The Federal Reserve has expanded its scrutiny of banks’ physical commodities operations to encompass businesses run by Goldman Sachs Group Inc. and Morgan Stanley that Congress had previously authorized.
The Fed is examining all legal and regulatory exemptions that allow banks to participate in the commodities markets, said a person briefed on the process who asked not to be named because the review is confidential. The appraisal, intended to minimize potential risks to the financial system, widened since the Fed said in July that it’s reconsidering its landmark 2003 decision to grant some lenders, such as Citigroup Inc. and JPMorgan Chase & Co., permission to expand into raw materials.
U.S. law restricts banks from owning non-financial businesses unless they get special exemptions. Goldman Sachs and Morgan Stanley were the two biggest U.S. securities firms until they converted into banks in 2008. A 1999 law “grandfathers” any commodities operations they had before Sept. 30, 1997.
“The way I read the statute, all commodities activities are grandfathered forever, subject to appropriate risk-management controls,” said Randy Guynn, head of the financial institutions group at law firm Davis Polk & Wardwell LLP, whose clients include Morgan Stanley and Goldman Sachs.
The breadth of the Fed’s review indicates the central bank could narrow its interpretation of what’s grandfathered, potentially limiting Goldman Sachs and Morgan Stanley’s commodities operations to exactly what was held in 1997. Some of their commodity activities, such as Goldman Sachs’s Metro International Trade Services LLC aluminum warehousing business, fall under a separate exemption for “merchant banking” investments. Those can only be held for 10 years.
The Fed is “trying to clear up grandfathering and how it fits merchant banking and the broader context,” said Karen Shaw Petrou, managing partner of Washington-based Federal Financial Analytics, which advises companies on how policies may affect their businesses. Leeway allowed to banks is vague, she said.
Banks trade derivatives related to commodities from oil to corn to gold. To support that business, they often accept delivery of those assets to settle trades, and even store the materials. Many banks have moved beyond trading to owning physical operations such as shipping companies and power plants.
The U.S. Chamber of Commerce and companies including Boeing Co. and United Parcel Service Inc. sent a letter today to Fed Chairman Ben S. Bernanke, saying they would face difficulties if banks are forced out of commodities.
“Our ability to manage our risk would be seriously impeded” if banks disappear as counterparties for physical commodities hedges, the group said. “We likely would be forced to tie up our own capital in holding physical inventories and the related infrastructure to manage those inventories, and may find our options for hedging shrink, become less useful, or more expensive.”
Unlike Goldman Sachs and Morgan Stanley, banks such as JPMorgan and Citigroup had to seek an exemption from the Fed that deemed their physical commodities units complementary to their financial operations. That exemption, granted in 2003, was the first to come under the central bank’s review.
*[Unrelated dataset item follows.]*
Computed values

| compound | symmetry | theory | effective mass of holes in the a–b plane [m_0] |
|---|---|---|---|
| Li<sub>7</sub>N<sub>2</sub>Cl | R-3m | DFT-r2SCAN | 1.1 |
| PuKF<sub>4</sub> | P4/mmm | DFT-r2SCAN | 47 |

The Fed is conducting the review while U.S. lawmakers and regulators raise concerns that banks might abuse their various roles in commodities markets, such as by coordinating their trading platforms and ownership of materials or energy firms to influence prices and profit. Lawmakers and regulators also have questioned whether large banks integral to financial markets should own commodities businesses, such as oil tankers, in which accidents could undermine the firms’ stability.
“There’s a lot of problems with banks engaging in commodities and taking proprietary positions in commodities,” Senator Carl Levin, a Michigan Democrat, said in an interview. The Permanent Subcommittee on Investigations, which he leads, is reviewing banks’ involvement in commodities.
“Congress should reject the policies that allow for bank ownership and reverse the law,” Bart Chilton, a Democratic member of the Commodity Futures Trading Commission, said in an interview.
JPMorgan, whose commodities units are overseen by Blythe Masters, said in July it may exit businesses. The largest U.S. bank could sell or spin off holdings including warehouses, stakes in power plants and trading in materials such as gas and coal. The New York-based firm said it will continue trading commodity derivatives as well as storing and trading precious metals.
Morgan Stanley, whose commodities business is run by Simon Greenshields and Colin Bryce, owns electricity-generating facilities in the U.S. and Europe and markets electric power in the U.S. It also owns Denver-based TransMontaigne Inc., a petroleum and chemical transportation and storage company, and a stake in Heidmar Inc., based in Norwalk, Connecticut, which manages about 100 oil and chemical tankers.
Goldman Sachs, whose commodities trading unit is led by Gregory A. Agran in New York and Magid N. Shenouda in London, owns coal mines in Colombia, a stake in the railroad that transports the coal to port and part of an oil field off the coast of Angola. Spokesmen for both firms declined to comment.